In the Elo system the interval of a category is defined as one Standard Deviation (1 sigma) [corresponding to a band 200 Elo points wide with 2000 "as a reference point" both "already steeped in tradition" when Elo chose to use them. JM]

Rating categories (based on a 200 point interval and with 2000 as midpoint) -

3000+ Artificial Intelligences
2800+ Human World Champion & contenders
2600+ Strong GMs
2400+ IMs & weaker GMs
2200+ FMs & National Masters
2000+ Candidate Masters & other experts
1800+ Category 1 amateurs
1600+ Category 2 amateurs
1400+ Category 3 amateurs
1200+ Category 4 amateurs
1000+ Novices

Each step up/down from the 2000 midpoint is 200 points and thus 1 sigma (one Standard Deviation).

For a player rated exactly 2000 a -

2200+ performance is 1+ sigma
2400+ performance is 2+ sigma
2600+ performance is 3+ sigma
2800+ performance is 4+ sigma
3000+ performance is 5+ sigma
3200+ performance is 6+ sigma

And so on...

The theory underpinning it is given by A. Elo -

"A player will perform around some average level... Deviations occur... (with) large deviations less frequently than small ones. These facts suggest the basic assumption of the Elo system -

The many performances of an individual will be normally distributed..." [as shown by the well-known symmetrical bell curve, as given further above in this thread. JM]

"Extensive investigation (Elo 1965, McClintock 1977) bore out the validity of this assumption. Alternative assumptions are discussed..." [elsewhere - JM]

"Statistical and probability theory provides a widely used measure of these performance spreads [deviations from the average - JM] a measure which has worked quite well for many other natural phenomena... Standard Deviation." [1 SD is denoted by 1 sigma - JM]
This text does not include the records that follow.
Calculated properties

Al3MgLiP4 (space group Pmn21) / DFT-r2SCAN / ΔE_f -0.73 eV/atom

Calculated properties

pristine Cu(111) against a methylated amorphous SiO2 model of SiOCH bearing 2.8 Si-CH3 and 1.4 OH groups per nm², initial uptake of bis(ethylcyclopentadienyl)ruthenium after the inhibitor trichloro(propyl)silane (100 Pa; a full layer wherever it stays), precursor pressure of 10 Pa
functional: transition-state theory on rev-vdW-DF2//r²SCAN+rVV10 (no better than guessing on published processes)
remark: this method missed its lab check on sticking probabilities; first steps on ideal surfaces, not a film's selectivity; one patch of a glass that a learned potential made; the limits are for a further step that takes 1 s or no time; the slab may have a lower form; this approach missed its lab check on selectivity; uptake on Cu(111) may be too high; uptake on SiOCH may be too high
lower bound on log10(r_uptake on Cu(111) / r_uptake on SiOCH) at 150 °C: 12.1
lower bound on log10(r_uptake on Cu(111) / r_uptake on SiOCH) at 250 °C: 11.2
lower bound on log10(r_uptake on Cu(111) / r_uptake on SiOCH) at 350 °C: 8.9
log10(uptake rate on Cu(111) / uptake rate on SiOCH) at 150 °C, upper limit: 17.2
log10(uptake rate on Cu(111) / uptake rate on SiOCH) at 250 °C, upper limit: 13.0
log10(uptake rate on Cu(111) / uptake rate on SiOCH) at 350 °C, upper limit: 10.4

α-alumina [R-3c], H_i, charge -1, S6 symmetry, local vibrational mode: the 2nd highest of 2, a bend or wag of H across its bonds to Al and Al, 2-fold degenerate
functional: RPBE at r²SCAN's lattice
harmonic frequency ω: 1343 1/cm

amorphous SiO2 surface carrying 4.1 × 10¹⁴ OH/cm², band of the rock of CH3 bonded to Si (the 2nd highest in wavenumber of 3 such; one mode per cell) at the reacting site after the step O-H* + SiMe3(NMe2) → O-SiMe2(NMe2)* + CH4, 1.5 nm² supercell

"The central bulk [of the bell curve] - about two-thirds [68% JM] - of an individual's performances lie within 2 Standard Deviations" [i.e. minus 1 to plus 1 SD (-1 sigma to +1 sigma. And that leaves 32% of the player's performances outside of that central bulk. With 16% higher than +1 sigma and the remaining 16% being lower than -1 sigma].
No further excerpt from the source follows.